The impact of wildlife hunting prohibition on the rural livelihoods of local communities in Ngamiland and Chobe District Areas, Botswana. 2019. Israel Blackie & Sandra Ricart Casadevall (Reviewing editor). Cogent Social Sciences, 5:1, DOI: 10.1080/23311886.2018.1558716
Abstract: The community-based natural resources management (CBNRM) program in Botswana was developed to facilitate a partnership between local communities and government for the conservation of natural resources whilst giving local communities usufruct rights to natural resources. This study sought to establish the impact of the wildlife hunting prohibition on the livelihoods of rural communities. Data for this study was obtained through a cross-sectional survey. The findings of the study suggest that the wildlife hunting prohibition which was introduced in 2014 impacted on the livelihoods of rural communities in areas such as employment and income from community-based organizations (CBOs).
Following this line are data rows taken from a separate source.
290
Lattice="10.8885 0 0 0 10.8885 0 1.0626 -0.3853 38.1647" pbc="T T T"
O 2.87 2.71 0.064
O 8.317 8.127 0.12
Si 9.142 3.605 0.168
Si 4.049 3.834 0.232
Si 9.466 9.279 0.214
Si 1.583 1.736 0.335
Si 2.037 7.12 0.307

Prior to 2014, CBOs had found themselves in a rentier-ship status without any direct participation in the operation and management of hunting safaris. The wildlife hunting prohibition, however, did not void existing leases such as leases for hotels and lodges or other natural resource uses such as gathering veldt products. Since its inception, the implementation of the CBNRM program had been largely focused on the utilization of wildlife resources with the result that wildlife hunting had generated revenues quickly and easily for local communities. This paper argues that the removal of the wildlife hunting prohibition should be considered for wildlife species noted for causing damage and/or whose population has shown an increase such as elephant and buffalo. The loss incurred by rural communities from the damage caused to property and crops by wildlife militates against the perceived earlier successes of the CBNRM program in wildlife conservation and poverty reduction.